The EFM data has been ‘selected’ in the sense that the parameter alfa, determined from images, has been used to select ‘good cleanups’. A histogram of the detected alfa values was made and a notable peak found and only images with alfa in a narrow range were used for the above plot. Alfa between 1.67 and 1.73 were picked. The absence of VE2 points is due to this – the peak of the VE2 alfa distribution is between 1.60 and 1.66. We must investigate whether these are ‘good’ solutions. [added later: a brief visual inspection seems to imply that the 1.7 solutions are the good ones – not the majority, which for VE2, lies in the peak at 1.63. Hmm.]
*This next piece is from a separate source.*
      5.31711      9.03507      9.71051        -0.000236     -0.000407     -0.000046
      3.37691      1.62972      0.05694        -0.000209     -0.000388      0.000101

Speculatively, we note the ‘turnup’ of points towards New Moon. We ahave earlier discussed that this may be due to some feature or failure of the synethtic lunar image model to correctly portray the Moon at large phase angles. On the other hand the ‘turnups’ now look less like a gradual sequence, and more like a ‘jump’ up. The ‘jumps’ occur near 40 degrees from New Moon – …. is this the ‘rainbow angle’? The jump seems large – the rainbow angle paper spoke not of factors of 2 and 3 and 4 but of percentages. On the other hand the phenomenon has never been observed, as far as we know. It would be nice to have points ‘outside’ the rainbow angle to see the jump go down again (if this is the rainbow, that is). We note here that as we get closer to New Moon the lunar sicle is narrow and it becomes increasingly important to place the ‘patch’ in which the BS brightness is measured – here is an opportunity to experiment with DS/total ratios, instead.

Work continues …